Journeys are never a straight line. Throughout my career, I ended up doing so many random things to get to the point where I want to be. I am still on that journey, learning, figuring out how to grow the show and attract new audiences. It’s a never ending product evolution of honing on my skill set and finding ways to create a larger community of people that feel impacted and empowered by what I do.
What advice would you give to entrepreneurs?
Keep your blinders on. Although I firmly believe in doing field research, R&D, understanding your competitors, and understanding the landscape that you’re trying to enter into. We live in such a noisy culture there is so much access to brand space, entrepreneur space, especially on social media – there’s a lot going on and it’s really easy to get distracted and see what other people are doing, and it can make you feel disheartened quickly. I always want to be the person that has a clear path that I’ve set out for myself, keep my head down and just keep going.
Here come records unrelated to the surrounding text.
Computed values

* the aqueous cleavage of the Si-N bond of Si(NH2)2(OH)-NHSiH3 (a cluster model of silicon nitride) by H2O2 (keeping its O-O bond), 3 further explicit waters, etchant at 1 mol/L, associative path: ωB97M-V/SMD//B3LYP-D4 (remark: this method missed its lab check) Gibbs energy change ΔG for forming the prereaction complex from the separated reactants at 25 °C 13.4 kJ mol⁻¹, first transition-state free energy referenced to the reactants at infinite separation (silicon–oxygen bond formation, 25 °C) 63.5 kJ mol⁻¹, G(first intermediate, adduct) − G(separated reactants) at 25 °C -2.7 kJ mol⁻¹, ΔG of the second intermediate vs. separated reactants (adduct, 25 °C) 26.5 kJ mol⁻¹, ΔG(separated reactants → H-transfer TS3) at 25 °C 43.0 kJ mol⁻¹, G(INT3, adduct) − G(separated reactants) at 25 °C 27.6 kJ mol⁻¹
* the aqueous cleavage of the Si-O bond of SiF2-O in the ring SiF2O(SiH2O) (a cluster model of strained SiO2) by acid hydrolysis with H3O⁺, 3 further explicit waters, etchant at 1 mol/L, associative path: r2SCAN-D4/SMD//B3LYP-D4 (remark: this method missed its lab check; probably too high, as the hydronium must stay beside the bond) Gibbs energy change ΔG for forming the prereaction complex from the separated reactants at 25 °C 30.9 kJ mol⁻¹, Gibbs free energy change for forming the intermediate adduct from the separated reactants at 25 °C -9.6 kJ mol⁻¹, Gibbs free energy of the product complex relative to the separated reactants at 25 °C -84.4 kJ mol⁻¹
* H2SO4-facilitated water attack on cluster-modeled SiO2 (Si(OH)2F-OSi(OH)3) with Si-O bond rupture in an aqueous medium, associative mechanism, 3 additional explicit waters, preformed etchant complex at 1 mol/L: ωB97M-V/SMD//B3LYP-D4 (remark: this method missed its lab check) Gibbs energy change ΔG for forming the prereaction complex from the separated reactants at 25 °C 6.6 kJ mol⁻¹, first transition-state free energy referenced to the reactants at infinite separation (silicon–oxygen bond formation, 25 °C) 52.2 kJ mol⁻¹, G(first intermediate, adduct) − G(separated reactants) at 25 °C 39.7 kJ mol⁻¹, relative free energy of the second transition structure (H transfer) at 25 °C, with the sum of the isolated reactants set to zero 63.2 kJ mol⁻¹, ΔG of the second intermediate vs. separated reactants (adduct, 25 °C) 52.9 kJ mol⁻¹, ΔG(separated reactants → H-transfer TS3) at 25 °C 60.6 kJ mol⁻¹
* Si–N bond cleavage in the silicon nitride cluster model Si(NHSiH3)2(OH)-NHSiH3 by F⁻ with NH4⁺ in aqueous solution, associative mechanism, 3 additional explicit waters, preformed etchant complex at 1 mol/L: PBE0-D3(BJ)/SMD//B3LYP-D4 (remark: this method missed its lab check) Gibbs energy change ΔG for forming the prereaction complex from the separated reactants at 25 °C 10.5 kJ mol⁻¹, first transition-state free energy referenced to the reactants at infinite separation (silicon–fluorine bond formation, 25 °C) 85.5 kJ mol⁻¹, Gibbs free energy change for forming the intermediate adduct from the separated reactants at 25 °C 28.4 kJ mol⁻¹, Gibbs energy at 25 °C of the second transition state, where the silicon–nitrogen bond breaks, referenced to infinitely separated reactants 31.2 kJ mol⁻¹, Gibbs free energy of the product complex relative to the separated reactants at 25 °C -0.8 kJ mol⁻¹
* combined attack of H3PO4(aq) and H3O⁺(aq) that cleaves the Si–N bond in silicon nitride modeled as the cluster Si(OH)3-NH2, associative mechanism, 3 additional explicit waters, preformed etchant complex at 1 mol/L: PBE0-D3(BJ)/SMD//B3LYP-D4 (remark: this method missed its lab check) Gibbs energy change ΔG for forming the prereaction complex from the separated reactants at 25 °C -27.0 kJ mol⁻¹, first transition-state free energy referenced to the reactants at infinite separation (silicon–oxygen bond formation, 25 °C) -14.4 kJ mol⁻¹, Gibbs free energy change for forming the intermediate adduct from the separated reactants at 25 °C -44.3 kJ mol⁻¹, ΔG(separated reactants → TS2) for Si–N bond cleavage with transfer of hydrogen at 25 °C -20.2 kJ mol⁻¹, Gibbs free energy of the product complex relative to the separated reactants at 25 °C -97.0 kJ mol⁻¹
* Ge–H bond cleavage in Ge(OH)3-H by F⁻ in aqueous solution, with 3 extra explicit water molecules and 1 M etchant, via an associative route: r2SCAN-D4/SMD//B3LYP-D4 (remark: this method missed its lab check) Gibbs energy change ΔG for forming the prereaction complex from the separated reactants at 25 °C 9.7 kJ mol⁻¹, first transition-state free energy referenced to the reactants at infinite separation (germanium–fluorine bond formation, 25 °C) 24.7 kJ mol⁻¹, G(first intermediate, adduct) − G(separated reactants) at 25 °C 20.9 kJ mol⁻¹, Gibbs energy at 25 °C of the second transition state, where the germanium–hydrogen bond breaks, referenced to infinitely separated reactants 124.0 kJ mol⁻¹, ΔG(IM2) relative to isolated reactants (bond cleaved, new group on central atom, T = 25 °C) 113.1 kJ mol⁻¹, G(TS3, 2 H transfers) − ΣG(isolated reactants) at 25 °C 121.1 kJ mol⁻¹
* aqueous Ge–H oxidation reaction between CH3C(O)OOH and the GeH(GeH3)F-H cluster model of Ge, explicit solvation by 3 extra waters, 1 molar etchant, oxidation in more than one elementary step: r2SCAN-D4/SMD//B3LYP-D4 (remark: this method missed its lab check) Gibbs energy change ΔG for forming the prereaction complex from the separated reactants at 25 °C 23.0 kJ mol⁻¹, Gibbs free energy change for forming the intermediate adduct from the separated reactants at 25 °C 23.1 kJ mol⁻¹, Gibbs energy of the second transition state relative to the separated reactants (Ge-O forms, H-O forms, Ge-H breaks and O-O breaks, 25 °C) 65.9 kJ/mol, Gibbs free energy of the product complex relative to the separated reactants at 25 °C -354.8 kJ mol⁻¹
First-principles data

Task: estimate the DFT (r2SCAN) result for an O atom (bonded to 1 In, 1 Ga and 2 Zn; 3.09 Å from the defect) at interstitial H (charge -1; as a hydroxyl; nearest metals Ga at 2.3 Å, Ga at 2.3 Å, Zn at 2.4 Å, Zn at 2.5 Å and In at 3.2 Å) in a-InGaZnO4 cooled at a rate of 270 × 10¹² K/s (remark: not checked against measurements; a learned potential made the glass; metals trap two of the electrons, and in HSE06 such forms are almost never as stable as charge +1; includes a lasting rearrangement of the glass; without the cell's charged background, about 0.2 eV higher per unit of positive charge; with the core hole its sign may differ).
Answer: O 1s XPS binding energy shift (initial-state approximation) referenced to the mean of all O sites in the defect-free film 0.18 eV and initial-state contribution to the O 1s binding energy shift, referenced to the same atom with no defect present -0.68 eV

Q: What does transition-state theory on r²SCAN+rVV10 give for tetrakis(ethylmethylamido)hafnium adsorbed on a full inhibitor layer of butylphosphonic acid (bound by BuPO3H2 + OH* → PC4H10O3* + H2O; 3.4 per nm²) on a-SiO2 with a surface OH coverage of 4.1 per nm² (supercell area of 1.45 nm²) (remark: not checked against measurements; one patch of a glass that a learned potential made; the slab has a lower form; with estimated vibrations)?
A: The Arrhenius activation energy Ea,des for desorption of the intact molecule, T = 250 °C is 0.85 eV, the log10(ν_des / s⁻¹) for desorption of the intact molecule at 250 °C is 20.4, the log10 k_des (k_des in s⁻¹) for desorption of the intact molecule at 150 °C is 10.3 and the log10 k_des (k_des in s⁻¹) for desorption of the intact molecule at 250 °C is 12.2.

Task: estimate the DFT (r2SCAN) result for a Sn-for-Hf substitution (Sn_Hf) in monoclinic hafnia (net charge -2 e).
Answer: shortest Sn–O interatomic distance 2.13 Å, bond-stretching force constant k between Sn and its nearest O neighbor 5.3 eV/Å², Sn–O distance to the 2nd nearest O atom 2.16 Å, bond-stretching force constant between tin and its 2nd closest oxygen atom 4.0 eV/Å², separation between tin and its 3rd closest neighbouring oxygen atom 2.27 Å and k_stretch(Sn–O) for the 3rd nearest O 1.7 eV/Å²

Task: estimate the DFT (r2SCAN) result for Ta at the (11-24)[1-100] symmetric tilt grain boundary in hcp Ru (most stable site, one solute atom per 0.65 nm²).
Answer: solute-to-nearest-Ru distance for the Ta solute 2.74 Å, Bader charge on the Ta solute atom 1.37 e and V_Vor(Ta solute) 16.0 Å^3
V6PdPt (space group P-4m2), 2 + 2 superlattice
functional: r²SCAN
volume: 13.7 Å³ per atom

monoclinic GaBiSe (space group C2/m, #12)
functional: rev-vdW-DF2
volume: 28.7 Å³ per atom

monoclinic LiMgIr$_{4}$Sn$_{4}$ (space group P2$_{1}$/m, #11), superlattice, 2/2 stacking
functional: MACE-MPA-0 (machine-learned potential)
volume: 18.8 Å³ per atom

hexagonal WNbSe$_{2}$S$_{2}$ (space group P$\bar{6}$m2, #187), superlattice, 2/2 stacking
functional: r2SCAN+D3(BJ)
volume: 19.9 Å³ per atom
Computed values

Within TM, FeHf2Si (space group Cmcm, No. 63) (remark: doubtful: it includes the strain energy of another functional's geometry) is found to have a ΔH_f of -0.65 eV atom⁻¹. AuNi2Pd4Co (space group P4mm, No. 99) was studied in MACE-MPA-0 (machine-learned potential), where its ΔH_f equals 0.02 eV atom⁻¹. AlInNb4C2 (space group P-6m2, No. 187) was studied in MS2 (remark: doubtful: it includes the strain energy of another functional's geometry), where its ΔH_f equals -0.54 eV atom⁻¹. AlGa5P2As4 (space group Pmm2, No. 25) was studied in PET-MAD-S 1.6 (machine-learned potential), where its ΔH_f equals -0.49 eV atom⁻¹. Within PET-MAD-S 1.6+D3(BJ) (machine-learned potential), C7H4I2Se (space group P2_1/m, No. 11) is found to have a ΔH_f of 0.19 eV atom⁻¹. Ni2TiZrGe4 (space group P4mm, No. 99) was studied in RPA@PBEsol (remark: doubtful: it includes the strain energy of another functional's geometry), where its ΔH_f equals -0.52 eV atom⁻¹. Within HSE06, TiZnGeO5 (space group C2/c, No. 15) is found to have a ΔH_f of -2.24 eV atom⁻¹. Within revTPSS, SnBr2 (space group Pnma, No. 62) (remark: doubtful: it includes the strain energy of another functional's geometry) is found to have a ΔH_f of -0.88 eV atom⁻¹. As measured, it has a formation enthalpy of -63.6 kcal/mol (single crystal, 298 K). Within HSE06, Ga2CuTi6 (space group P-62m, No. 189) is found to have a ΔH_f of -0.25 eV atom⁻¹. Cr2CdS4 thiospinel was studied in MACE-MPA-0 (machine-learned potential), where its ΔH_f equals -0.69 eV atom⁻¹. ZrAg2Cs2Se4 (space group P1, No. 1) was studied in r2SCAN, where its ΔH_f equals -1.07 eV atom⁻¹. Ga5As2Sb3 (space group R3m) was studied in vdW-DF-cx, where its ΔH_f equals -0.17 eV atom⁻¹. Within vdW-DF3-opt1, AlAuV2 (space group I4/mmm, No. 139) is found to have a ΔH_f of -0.26 eV atom⁻¹. Within LDA, Mo2TaHfGe2 (space group P4mm, No. 99) is found to have a ΔH_f of -0.33 eV atom⁻¹. Within MACE-MPA-0 (machine-learned potential), Ga3Rh2Ru (space group P4/mmm, No. 123) is found to have a ΔH_f of -0.60 eV atom⁻¹. Within r2SCAN, CoTa (space group Immm, No. 71) is found to have a ΔH_f of -0.09 eV atom⁻¹.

First-principles data

With r²SCAN ΔSCF on r²SCAN+rVV10 geometries, we obtain for an F atom (bonded to Mo; F-Mo 1.83 Å; one of 2 alike) of intact adsorbed MoF6 on hydroxyl-covered monoclinic HfO2(-111) with OH densities of 2.3 nm⁻² (terminal) and 2.3 nm⁻² (bridging) (coverage 0.76 per nm²) (remark: its lab check passed, but had no case like this; partly dissociated, with a bond stretched by over 18%) a core-level F 1s binding energy (from the vacuum level of the adsorbate-free surface, calibrated to one measured line) of 690.05 eV.

With PBEsol ΔSCF on r²SCAN+rVV10 geometries, we obtain for a surface F atom (bonded to 3 Al; 2.3 Å below the surface's top heavy atom; one of 7 alike) of fluorinated α-Al2O3(0001), with 5.1 terminal F and 5.1 bridging F per nm² (remark: its lab check passed, but had no case like this) a core-level F 1s binding energy (from the vacuum level, calibrated to one measured line) of 695.30 eV.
We ran MEAM (force field) on a (11-20) slab of Co1 Cu1 (R-3m) (3.7 Å thick film) and found that its surface energy is 1.76 J/m².
We ran PBEsol on a (11-20) slab of Cd1 Ga2 Hf1 O6 (P-3m1) (5.1 Å thick film) and found that its surface energy is 0.97 J/m².
We ran PET-OMAD-S (machine-learned potential) on a (110) slab of C1 Cd1 N2 (I-42d) (6.9 Å thick film) and found that its surface energy is 0.27 J/m².
When a (100) slab of Co2 Sn1 Zr2 (Cmmm) (7.7 Å thick film) is calculated with rev-vdW-DF2 (remark: doubtful: it includes the strain energy of another functional's geometry), the surface energy is 1.95 J/m².
When a (001) slab of Cu1 Nb1 Te2 (P2_1/m) (13.8 Å thick film) is calculated with HSE06 (remark: doubtful: it includes the strain energy of another functional's geometry), the surface energy is 0.45 J/m².
When a (10-11) slab of Bi1 La1 O3 (R-3) (10.2 Å thick film) is calculated with vdW-DF-cx, the surface energy is 1.07 J/m².
We ran vdW-DF3-opt1 on a (001) slab of michenerite (PdBiTe) (13.3 Å thick film) (remark: doubtful: it includes the strain energy of another functional's geometry) and found that its surface energy is 0.64 J/m².
We ran HSE06 on the (010) surface of Pd5NiGeSi2 (Amm2) (22.5 Å film) (remark: doubtful: it includes the strain energy of another functional's geometry) and found that its surface energy is 1.47 J/m².
When a (110) slab of Al5 Ir4 Pt1 (P4/mmm) (6.2 Å thick film) is calculated with r²SCAN, the surface energy is 2.19 J/m².
When a (001) slab of Mo1 O4 Sr1 (P2_1/c) (3.5 Å thick film) is calculated with r²SCAN, the surface energy is 0.40 J/m².
When a (100) slab of P1 Ru1 Sb1 (Pmn2_1) (12.1 Å thick film) is calculated with r²SCAN (remark: doubtful: it includes the strain energy of another functional's geometry), the surface energy is 1.42 J/m².
We ran HSE06 on the (010) surface of Ta3W2Mo3 (Immm) (4.5 Å film) (remark: doubtful: it includes the strain energy of another functional's geometry) and found that its surface energy is 3.24 J/m².
We ran PBEsol on a (100) slab of Bi1 O3 Sc1 (Pnma) (11.7 Å thick film) and found that its surface energy is 0.91 J/m².
When the (001) surface of Ba4PtP (C2/c) (12.7 Å film) is calculated with HSE06 (remark: doubtful: it includes the strain energy of another functional's geometry), the surface energy is 0.27 J/m².
We ran HSE06 on a (11-20) slab of Cs2 I3 K1 (P-3m1) (10.5 Å thick film) and found that its surface energy is 0.14 J/m².
We ran PBEsol on a (010) slab of Au1 In1 Pd4 (C2/m) (5.9 Å thick film) and found that its surface energy is 1.72 J/m².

What does being powerful mean to you?
I really intertwine the idea of power and purpose a lot. It should be about how you connect with yourself. My power and my purpose is so much about how I can create spaces for other people to also get in touch with their power and purpose. That happens on the show all the time. There are these really amazing moments where I see my guests make that connection in their head and to me, that’s when I feel most in my purpose. I’m creating this space for people to see themselves, be seen, and feel like they’re in a place where they can feel validated by whatever conversation we’re having. I hope that penetrates into my audience as well and they feel that way. That’s when I feel most powerful and most in my purpose.
Why do you use your platform to empower other people?
I want to help someone acknowledge their own power. Everybody has that in them but some people haven’t been able to find it yet, and that’s totally okay. It’s hard with everything going on in the world, and it’s hard to be in touch with ourselves. I want to help people find their own power and, for me, that’s the most powerful thing as a woman. Whether it’s amplifying the voice of entrepreneurs, or amplifying marginalized voices, it’s about helping that person find what it is about them that makes them feel their own power.